Amy Johnson was your classic dreamer. Anybody who’s ever pushed back from the expected will recognize a little bit of themselves in her story. Well, except for the parts where Johnson became a world-renowned and record-setting pilot.

While working as a secretary in London, England, in the 1920s, she longed for something more than a desk-bound existence. Born in Kingston Upon Hull in 1903, Johnson was a talented student and eventually earned a bachelor’s degree in economics at Sheffield University, a rarity for women at the time. In 1928 she settled in for a comfortable life of paper shuffling and society life in London.

But then, the call of something more, something thrilling and maybe even dangerous took root.

She hoped to become the first woman to fly solo from England to Australia, an 11,000-mile flight, and perhaps to break the record for speed on the way there. She’d had only 75 hours of flight time when she hatched her plan.

Not long after taking her job Johnson became fascinated by airplanes, still a new and awe-inspiring technology that would not have seemed terribly far away from magic. She began taking flying lessons at the London Aeronautic Club in 1928 and by the next year, Johnson had earned a second but far more important bit of paper than her bachelor’s degree: a pilot’s license. Six months later, she became the first woman in the world to receive a Ground Engineer’s “C” license, awarded to pilots who were cleared to visually inspect an aircraft on the ground before a flight.

Once Johnson had her wings and her first solo flights under her belt, she immediately set out to prove that women were every bit the capable pilots men were.

In 1930, with the help from her well-to-do father and an oil magnate interested in her fledgling aviation career, Johnson purchased, for £600, her own plane, a de Havilland DH.60 “Gipsy Moth,” a sturdy, single-engined biplane that she named “Jason.” Johnson had a plan for Jason right away. She hoped to become the first woman to fly solo from England to Australia, an 11,000-mile flight, and perhaps to break the record for speed on the way there. She’d had only 75 hours of flight time when she hatched her plan.

“The prospect did not frighten me, because I was so appallingly ignorant that I never realized in the least what I had taken on,” Johnson remarked.

Johnson took off from Croydon on May 5 and landed in Darwin on May 24. Along the way, she’d been forced down in a sandstorm, nearly ran out of fuel in Pakistan and landed in the middle of a military parade, and was declared missing after an unscheduled landing in Indonesia. She missed setting the record by four days, but she’d succeeded in becoming the first woman to solo that flight and immediately endeared herself to an English-speaking world obsessed with adventures.

The Daily Mail awarded Johnson £10,000 for her “feat of daring.” King George sent a telegram to Canberra meant for Johnson expressing his and the Queen’s delight and congratulations.

Johnson, however, went home dissatisfied that she hadn’t bested the speed record of Australia’s Bert Hinkler, who’d made the same journey between England and Australia in 15 days. So, she proceeded to set a laundry list of flight records.

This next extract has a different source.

Surrogate-model predictions

- cubic SrTl(110) on a spinel Mg2GeO4(110) substrate: ML-predicted r2SCAN+rVV10 (remark: this method failed a lab check: work of separation) ideal work of separation 2 J/m²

Rough figures, taken from calculations and perturbed at random

Within approximate HSE06, C on O's site next to Si on Hf's site in HfO2 (Pca21) (remark: some electrons of C_O–Si_Hf(-4) may be the host's own) is found to have a charge-state transition level (2−/4−) under the CBM of 0.42 eV. Si on Al's site next to Ti on Al's site in alpha-Al2O3 (R-3c) was studied in approximate HSE06, where its charge-state transition level (0/−) under the CBM equals 0.8 eV. Within approximate HSE06, $\mathrm{Mg_{C}}$–$\mathrm{Al_{C}}$ in cubic C (Fd$\bar{3}$m, #227) is found to have a charge-state transition level (0/−) under the CBM of 3.3 eV. The point defect $\mathrm{As_{N}}$ in wurtzite AlN was studied in approximate HSE06 (remark: As_N can rearrange into a lower defect), where its charge-state transition level (2+/+) under the CBM equals 5.19 eV. Within approximate HSE06, $\mathrm{V_{Y}}$–$\mathrm{Si_{Y}}$ in bixbyite Y$_{2}$O$_{3}$ (remark: the host may rearrange around Si_Y–v_Y(-4); Si_Y–v_Y(-4) may not be converged) is found to have a charge-state transition level (2−/4−) under the CBM of 0.52 eV. $\mathrm{Mg_{Ga}}$–$\mathrm{C_{O}}$ in β-Ga$_{2}$O$_{3}$ (C2/m, #12) was studied in approximate HSE06 (remark: the host may rearrange around C_O–Mg_Ga(+1)), where its charge-state transition level (+/0) under the CBM equals 1.17 eV. A vacancy of Si next to interstitial H in α-quartz SiO2 (P3221) was studied in approximate HSE06, where its charge-state transition level (+/0) under the CBM equals 5.39 eV. Within approximate HSE06, Be on Si's site in 4H-SiC (P63mc) is found to have a charge-state transition level (0/−) under the CBM of 2.77 eV. Within approximate HSE06, Te on P's site next to interstitial H in zinc-blende GaP (F-43m) (remark: Te_P–H_i(+2) is lower with its parts further apart) is found to have a charge-state transition level (2+/0) under the CBM of 1.44 eV. $\mathrm{O_{i}}$–$\mathrm{H_{i}}$ in zinc-blende Si$_{0.5}$Ge$_{0.5}$ (F$\bar{4}$3m, #216) (atomically ordered alloy) was studied in approximate HSE06, where its charge-state transition level (+/−) under the CBM equals 0.33 eV. Within approximate HSE06, $\mathrm{V_{O}}$–$\mathrm{W_{Hf}}$ in monoclinic ordered Hf$_{0.5}$Zr$_{0.5}$O$_{2}$ (Pc, #7) (atomically ordered alloy) is found to have a charge-state transition level (0/2−) under the CBM of 1.33 eV.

In 1931 she set several records for speed and distance while flying with co-pilot C.S. Humphrey. Johnson, with Humphrey, became the first to fly from London to Moscow in one day, then later on the same trip set a record for quickest flight time between London and Tokyo.

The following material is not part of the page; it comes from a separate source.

Estimated by a model fitted to DFT

[ML-r2SCAN+rVV10] Pm-3m ScPd3(111) on P-3m1 SnS2(0001) (remark: this method failed a lab check: work of separation): interface separation energy = 1.46 J/m2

Surrogate-model predictions

3C-SiC in F-43m, O diffusing interstitially, q = -2 | ML-estimated DFT-r2SCAN | migration barrier: 2.78 eV
rutile TiO2 in P42/mnm, O on Ti's site next to a vacancy of Ti | surrogate DFT-HSE06 | pair binding energy (positive if bound) for (O(Ti)-V(Ti))^+2 formed from O(Ti)^+2 + V(Ti)^0: 0.63 eV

Not satisfied with sharing records with a co-pilot, Johnson, in 1932, paced the world’s flying field by establishing the fastest flight—for a man or woman—between London and Cape Town, South Africa, taking only 4 days 6 hours and 54 minutes.

This was the golden age of flight record-setting, obviously, with pilots still learning and testing the abilities of planes. And Johnson was one of the very best.

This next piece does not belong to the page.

Estimated by a model fitted to DFT

Within ML-HSE06 hybrid DFT, a complex of an interstitial vanadium atom and an interstitial Na atom in Si is found to have an E_b for E_F at the VBM (isolated defects minus complex) of -0.5 eV. Mg on Si's site next to N on O's site in Si2N2O in Cmc21 was studied in surrogate HSE06 (remark: shallow levels aren't counted), where its transition level above valence band (+2/+1) equals 1 eV. A complex of P substituting for Hf and an extra Cu atom between lattice sites at nearest-neighbour separation in monoclinic HfO2 was studied in estimated HSE06 (remark: shallow levels aren't counted), where its E(+3/+2) − E_VBM equals 2.15 eV. Interstitial Be and an interstitial F atom on neighbouring sites in monoclinic ZrO2 was studied in ML-HSE06, where its binding energy (positive if they attract) (Be_i(+2) + F_i(0) → Be_i–F_i(+2)) equals 0.3 eV. A single P atom replacing N and a single B atom replacing Si side by side in β-Si3N4 in P63/m was studied in ML-estimated HSE06 (remark: shallow levels aren't counted), where its +3/+2 charge-state transition energy above the VBM equals 0.13 eV. Within estimated HSE06, Nb at a site normally held by Si and one Al atom in place of a host Si atom side by side in α-quartz SiO2 (remark: shallow levels aren't counted) is found to have a transition level for 0/-1 relative to the VBM of 5.65 eV. Ge in place of one Sr atom next to a Ti vacancy in tetragonal SrTiO3 in I4/mcm was studied in estimated HSE06 (remark: shallow levels aren't counted), where its ε(+2/-2) referenced to the valence band edge equals 1.12 eV. Within ML-estimated HSE06, Al on Hf's site next to In on Zr's site in HfZrO4 in Pc (an ordered alloy) is found to have an energy gain upon Al_Hf(-1) + In_Zr(-1) → Al_Hf–In_Zr(-2) of 0.04 eV. The 1NN complex of Na at a site normally held by Mo with P at a site normally held by S in bulk 2H-MoS2 was studied in ML-HSE06, where its energy gain upon Na_Mo(-1) + P_S(-1) → Na_Mo–P_S(-2) equals 0.36 eV. Interstitial C next to interstitial Li in bulk hexagonal BN was studied in ML-HSE06 (remark: shallow levels aren't counted), where its E(+2/+1) − E_VBM equals 0.38 eV. Within ML-estimated HSE06, Cu on Ga's site next to interstitial Cr in zinc-blende GaP in F-43m is found to have a binding energy with pair and constituents neutral of 2.74 eV. The Ni interstitial [0] in β-Ga2O3 was studied in surrogate r2SCAN, where its hopping barrier for long-range diffusion equals 0.36 eV. Germanium in place of one carbon atom beside a Bi_C substitution in 4H-SiC was studied in ML-estimated HSE06 (remark: shallow levels aren't counted), where its thermodynamic +2/+1 level above the valence band equals 0.4 eV. Within ML-estimated HSE06, Sr_Ga with a neighbouring V_Ga with charge -4 in zinc-blende GaAs is found to have an energy barrier for diffusion (excluding formation) of 2.39 eV. The -2 state of the C_Ga-V_Ga pair in zinc-blende GaSb was studied in surrogate HSE06, where its activation energy for migration equals 2.23 eV. Within surrogate HSE06, the Ti_Al-W_Al pair in wurtzite AlN is found to have a binding energy at E_F = mid-gap of -0.36 eV.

Johnson ended up marrying a fellow aviator, Jim Mollison. She’d actually bested Mollison’s record when she made her historic 1932 flight from London to Cape Town. The couple made a flurry of long-distance flights together, to India, Australia, and the United States, where they crash-landed and were taken in by Amelia Earhart while they convalesced.

In 1940, Johnson left her commercial flight career—she had been working as a pilot for Hillman Airways—to join the British war effort. Her role was to fly newly built aircraft from the factory to their operating air bases. Johnson’s last flight was in January 1941, when she took off outside of Oxford in a heavy fog and veered off course. Disoriented, Johnson crashed into the Thames Estuary. Her parachute was discovered floating near the plane’s wreckage, but her body was never discovered.

The Women’s Engineering Society, of which Johnson had been elected vice-president, said this about Johnson upon her death:

“She demonstrated for all time that women can plan daring feats, can pay close attention to detail, can superintend and carry out a prescribed programme, can overcome obstacles as they are encountered, can learn from misfortune, can face disappointment without loss of courage.”